WHAT IS REQUIRED: Read the passage on the cycling of history and decide whether each statement agrees with it. Reply yes or no to each, quoting the deciding words of the passage exactly. (a) The writer likes Ecclesiastes more than any other book of the Bible. (b) The verses say that the sea becomes full from the rivers. (c) The cycle given for empires lasts 250 years.

Our lifespans just aren't long enough.

It all keeps cycling, but when it happens, the individual living humans have never seen it before, ever.

Even if you read history, it's like... "This seems like stuff I've read about happening, but... nah! It can't be happening in MY time! MY society? The one I grew up with? That wouldn't happen HERE!"

It isn't until you actually experience a thing that you're able to say, "Right, I see now. It really does go that way."

I think it's Glubb who makes the point that it's a 250-year cycle for empires to rise to the "world power" position then fall back down, with that being about 10 human generations on average. Each new generation being born is born into a totally different stage of the empire and has never experienced the events of the past that the previous generations experienced. Those events get forgotten into the mists of history, with the younger generations fated to repeat them when their times come.

This is why Ecclesiastes is my favorite book of the Bible. Some people call it hopeless or fatalistic, but I think it's rather a beautiful reflection of the timeless cycling of life on Earth.

King Solomon said:
1These are the words of the Teacher,a the son of David, king in Jerusalem:

2“Futilityb of futilities,”
says the Teacher,
“futility of futilities!
Everything is futile!”

3What does a man gain from all his labor,
at which he toils under the sun?

4Generations come and generations go,
but the earth remains forever.

5The sun rises and the sun sets;
it hurries back to where it rises.

6The wind blows southward,
then turns northward;
round and round it swirls,
ever returning on its course.

7All the rivers flow into the sea,
yet the sea is never full;
to the place from which the streams come,
there again they flow.

8All things are wearisome,
more than one can describe;
the eye is not satisfied with seeing,
nor the ear content with hearing.

9What has been will be again,
and what has been done will be done again;
there is nothing new under the sun.

10Is there a case where one can say,
“Look, this is new”?
It has already existed
in the ages before us.

11There is no remembrance
of those who came before,
and those yet to come will not be remembered
by those who follow after.

SUPPLIED DATA:
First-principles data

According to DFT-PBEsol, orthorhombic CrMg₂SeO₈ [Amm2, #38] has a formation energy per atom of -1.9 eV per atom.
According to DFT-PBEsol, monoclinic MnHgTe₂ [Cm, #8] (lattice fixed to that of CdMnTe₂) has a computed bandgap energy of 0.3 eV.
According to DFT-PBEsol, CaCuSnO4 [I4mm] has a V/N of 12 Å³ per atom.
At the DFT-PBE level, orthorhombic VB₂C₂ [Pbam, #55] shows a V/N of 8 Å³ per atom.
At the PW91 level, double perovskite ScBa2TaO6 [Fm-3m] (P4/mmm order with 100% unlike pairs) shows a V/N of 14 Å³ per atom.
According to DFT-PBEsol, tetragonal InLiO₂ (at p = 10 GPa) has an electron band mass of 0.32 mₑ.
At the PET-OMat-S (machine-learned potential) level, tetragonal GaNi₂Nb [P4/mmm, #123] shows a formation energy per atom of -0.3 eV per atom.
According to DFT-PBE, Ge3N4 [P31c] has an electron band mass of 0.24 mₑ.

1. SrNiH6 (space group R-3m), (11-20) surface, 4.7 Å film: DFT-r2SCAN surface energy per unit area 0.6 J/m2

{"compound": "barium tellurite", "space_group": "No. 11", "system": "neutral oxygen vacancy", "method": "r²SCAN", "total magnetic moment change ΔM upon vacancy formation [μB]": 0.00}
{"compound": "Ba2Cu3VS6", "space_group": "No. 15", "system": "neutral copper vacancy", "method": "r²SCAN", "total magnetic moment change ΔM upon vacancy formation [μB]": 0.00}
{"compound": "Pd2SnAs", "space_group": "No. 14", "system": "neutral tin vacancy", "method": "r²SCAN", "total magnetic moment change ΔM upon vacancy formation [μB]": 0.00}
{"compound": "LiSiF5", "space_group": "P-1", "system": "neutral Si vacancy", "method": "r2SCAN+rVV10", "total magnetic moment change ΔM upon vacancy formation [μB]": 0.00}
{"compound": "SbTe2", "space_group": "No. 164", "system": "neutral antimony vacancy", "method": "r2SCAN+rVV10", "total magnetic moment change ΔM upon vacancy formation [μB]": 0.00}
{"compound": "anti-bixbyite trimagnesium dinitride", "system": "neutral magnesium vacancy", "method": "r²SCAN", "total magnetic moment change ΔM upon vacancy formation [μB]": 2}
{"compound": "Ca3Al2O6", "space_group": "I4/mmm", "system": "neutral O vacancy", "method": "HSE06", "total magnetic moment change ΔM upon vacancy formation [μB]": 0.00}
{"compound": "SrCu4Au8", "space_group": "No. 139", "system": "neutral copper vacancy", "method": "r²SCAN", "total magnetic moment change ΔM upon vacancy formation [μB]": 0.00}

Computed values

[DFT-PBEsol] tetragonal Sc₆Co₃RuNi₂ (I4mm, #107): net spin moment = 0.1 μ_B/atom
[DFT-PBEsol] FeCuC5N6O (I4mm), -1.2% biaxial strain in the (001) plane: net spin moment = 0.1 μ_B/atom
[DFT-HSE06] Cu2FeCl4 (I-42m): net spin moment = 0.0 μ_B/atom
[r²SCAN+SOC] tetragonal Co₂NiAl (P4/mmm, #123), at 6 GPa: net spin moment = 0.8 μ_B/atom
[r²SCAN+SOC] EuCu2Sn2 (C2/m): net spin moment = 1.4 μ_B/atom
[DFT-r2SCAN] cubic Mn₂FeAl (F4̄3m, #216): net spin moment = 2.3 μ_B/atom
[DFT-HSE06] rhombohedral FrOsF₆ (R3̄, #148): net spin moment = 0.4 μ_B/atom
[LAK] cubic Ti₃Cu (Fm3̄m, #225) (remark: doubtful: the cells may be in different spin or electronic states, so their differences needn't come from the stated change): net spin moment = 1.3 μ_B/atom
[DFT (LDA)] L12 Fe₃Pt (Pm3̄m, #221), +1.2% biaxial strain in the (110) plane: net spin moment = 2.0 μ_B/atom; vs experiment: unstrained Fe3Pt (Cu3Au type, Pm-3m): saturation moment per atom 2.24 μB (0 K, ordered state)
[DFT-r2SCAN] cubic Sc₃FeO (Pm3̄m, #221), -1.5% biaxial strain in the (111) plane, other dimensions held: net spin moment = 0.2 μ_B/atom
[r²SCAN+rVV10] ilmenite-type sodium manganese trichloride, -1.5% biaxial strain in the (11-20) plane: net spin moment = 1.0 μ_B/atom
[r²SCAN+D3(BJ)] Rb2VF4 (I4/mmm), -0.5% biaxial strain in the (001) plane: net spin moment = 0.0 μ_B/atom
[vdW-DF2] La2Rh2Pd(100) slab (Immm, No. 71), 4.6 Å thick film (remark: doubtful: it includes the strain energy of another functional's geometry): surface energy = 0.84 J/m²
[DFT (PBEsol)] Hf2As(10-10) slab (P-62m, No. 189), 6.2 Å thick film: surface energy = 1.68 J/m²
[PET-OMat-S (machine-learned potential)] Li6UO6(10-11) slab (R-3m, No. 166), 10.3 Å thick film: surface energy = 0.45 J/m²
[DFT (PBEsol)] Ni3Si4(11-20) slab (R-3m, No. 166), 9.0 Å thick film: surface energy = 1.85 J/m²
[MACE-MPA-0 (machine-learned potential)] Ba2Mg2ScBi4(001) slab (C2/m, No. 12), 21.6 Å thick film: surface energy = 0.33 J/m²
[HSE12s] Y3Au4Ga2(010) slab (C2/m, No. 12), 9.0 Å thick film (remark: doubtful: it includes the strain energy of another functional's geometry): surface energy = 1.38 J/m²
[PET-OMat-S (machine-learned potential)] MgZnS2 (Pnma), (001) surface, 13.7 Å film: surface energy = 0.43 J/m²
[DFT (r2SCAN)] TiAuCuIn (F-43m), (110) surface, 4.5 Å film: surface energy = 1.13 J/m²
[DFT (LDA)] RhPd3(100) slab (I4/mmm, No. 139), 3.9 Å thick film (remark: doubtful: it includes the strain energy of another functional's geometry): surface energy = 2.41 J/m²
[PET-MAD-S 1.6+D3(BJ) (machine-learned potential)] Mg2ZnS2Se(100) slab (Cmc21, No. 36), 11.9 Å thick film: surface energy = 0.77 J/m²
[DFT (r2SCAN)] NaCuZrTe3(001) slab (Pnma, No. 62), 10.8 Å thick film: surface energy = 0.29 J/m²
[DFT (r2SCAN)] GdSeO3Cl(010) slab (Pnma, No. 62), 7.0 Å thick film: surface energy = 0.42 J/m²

TASK SOLUTION:
(a) Yes: "Ecclesiastes is my favorite book of the Bible"
(b) No: "yet the sea is never full"
(c) Yes: "it's a 250-year cycle for empires"